Every county in the state faces a budget shortfall, but that was no comfort to Kitsap officials who announced their own cuts at a somber meeting Sept. 3.

In 2003, county officials must trim 10 percent from the General Fund budget of $65 million, and an additional 5 percent in 2004, according to Commissioner Tim Botkin.

The shortfall was blamed on lower sales tax revenues, on tax-cutting initiatives such as I-747, and on higher employee insurance rates.

During the meeting at the Givens Community Center, County Administrator Malcolm Fleming said officials would try to minimize the impact on specific departments by implementing “systemwide cuts.”

Nonetheless, individual county departments will face cuts.

Kitsap County prosecutor Russ Hauge said he would have to essentially eliminate the special sexual assault and drug unit, as well as cut six deputy prosecutors.

“We’ll have lost all the progress we’ve made,” Hauge said.

His sentiment was echoed by Bert Furuta, Kitsap County personnel and human services director.

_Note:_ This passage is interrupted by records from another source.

{"compound": "a-InZnO (In:Zn = 1:3)", "system": "Zn atom (neighbours O at 1.89, 1.99, 2.00 and 2.02 Å; nearest metal Zn at 2.61 Å; 3.93 Å from the defect) at interstitial H (charge +1; as a hydroxyl; nearest metals Zn at 2.5 Å, In at 2.6 Å, Zn at 2.6 Å, Zn at 2.6 Å and Zn at 2.6 Å)", "method": "DFT (r2SCAN)", "remark": "such values missed their lab check; a learned potential made the glass", "⁶⁷Zn C_Q [MHz]": -17.1, "EFG tensor asymmetry": 0.69}
{"compound": "As on Te's site in free-standing monolayer 2H-MoTe2", "method": "rev-vdW-DF2", "remark": "a lower bound, as the guest's own compounds aren't counted; not checked against measurements", "neutral defect formation energy under Mo-rich conditions, with μ_As referenced to solid As [eV]": 0.60, "neutral defect formation energy under Te-rich conditions, with μ_As referenced to solid As [eV]": 0.86}
{"compound": "aluminum nitride", "system": "Naᵢ, defect charge +1, conc. 1E20 cm-3, temp. 300 K, relaxation-time approx., w/o free-carrier scattering", "method": "HSE06 (partly with r2SCAN force constants) + T-matrix and Boltzmann transport", "remark": "the same calculation in r2SCAN missed its lab check on dopants that give free carriers; the defect's scattering is probably a little low", "phonon frequency at 50% cumulative lattice thermal conductivity [THz]": 3.8, "phonon mean free path at 50% cumulative thermal conductivity [nm]": 540}
{"compound": "HfCp2Cl2 adsorbed on bare TiN(100)", "system": "molecular adsorbate, areal density 0.86 nm⁻²", "method": "r2SCAN+rVV10", "remark": "this method missed its lab check; the program warned about an electronic state", "E_slab+ads − E_slab − E_ads,free [eV]": -1.25}
{"compound": "Si-doped polar orthorhombic (Pca2_1) HfO₂ with Si on 3.12% of the cation sites and uncompensated vacancies on 3.12% of the O sites", "system": "unstressed, disorder represented by a single Hf₃₁SiO₆₂ quasirandom cell", "method": "r2SCAN+rVV10", "remark": "not checked against measurements", "calculated bandgap (counting any defect levels) [eV]": 1.49}
{"compound": "clean Ru(0001) slab versus a β-Si₃N₄(0001) slab with mixed termination (6.0 OH + 6.0 NH per nm²)", "system": "initial uptake of tricarbonyl(2,3-dimethylbutadiene)ruthenium with no inhibitor, precursor partial pressure 10 Pa", "method": "transition-state theory on optB88-vdW//r2SCAN+rVV10 (no better than guessing on published processes)", "remark": "r2SCAN+rVV10 missed its lab check on sticking probabilities; first steps on ideal surfaces, not a film's selectivity; the limits are for a further step that takes 1 s or no time; the slab has a lower form; this approach missed its lab check on selectivity; uptake on Ru(0001) may be too high", "lower bound on log10 of the Ru(0001):hydroxylated Si₃N₄ uptake-rate ratio at 150 °C": 11.6, "lower bound on log10 of the Ru(0001):hydroxylated Si₃N₄ uptake-rate ratio at 250 °C": 10.5, "lower bound on log10 of the Ru(0001):hydroxylated Si₃N₄ uptake-rate ratio at 350 °C": 9.7, "upper bound on log₁₀(r_Ru(0001)/r_Si₃N₄) for hydroxylated Si₃N₄ at 150 °C": 13.3, "upper bound on log₁₀(r_Ru(0001)/r_Si₃N₄) for hydroxylated Si₃N₄ at 250 °C": 12.4, "upper bound on log₁₀(r_Ru(0001)/r_Si₃N₄) for hydroxylated Si₃N₄ at 350 °C": 11.2}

The Human Rights Commission’s hours would be cut, legal advocates for domestic violence victims would be eliminated and several youth programs would be scaled back or eliminated.

Sheriff Steve Boyer announced he would have to trim 21 employees, including 19 deputies, and scale back the capacity of the jail expansion from 275 to 190 beds. The Kingston office would likely close.

“The public can expect to see an increase in response time,” Boyer said.

Ned Delmore, director of the juvenile justice department, worried that the security of staff and kids would be risked by budget cuts. On the chopping block are five detention officer positions, a truancy specialist and a court services position.

“We’ll do everything we can to preserve people’s safety, but we’re on the edge with this,” Delmore said.

Complicating matters, several county offices, including the coroner, treasurer, assessor and the auditor, have functions mandated by law, making cuts almost impossible.

Many agencies proposed raising fees or taxes to cover the shortfall, and commissioners are considering filing a petition to lift the cap on property tax increases, said spokeswoman Terrie O’Neill.

“They have to decide at the end of September whether it will be on the ballot,” O’Neill said.

At the conclusion of the meeting, Commissioner Jan Angel said state residents have sent a message by voting for tax-cutting initiatives that they don’t want new taxes.

“We can’t keep expecting revenue to come from property tax,” she said.

Wages can’t be cut, Angel said, because they must be negotiated with unions. She stressed the importance of eliminating non-essential programs, and criticized the state for sending unfunded mandates to the county.

“If we want an event in this community, it has to pay for itself,” Angel said.

Earlier in the meeting Fleming proposed cutting a fund for “unanticipated expenses,” used to put on events like the Kitsap Rally held after Sept. 11, 2001 and the recent broadband summit at the Admiral Theatre.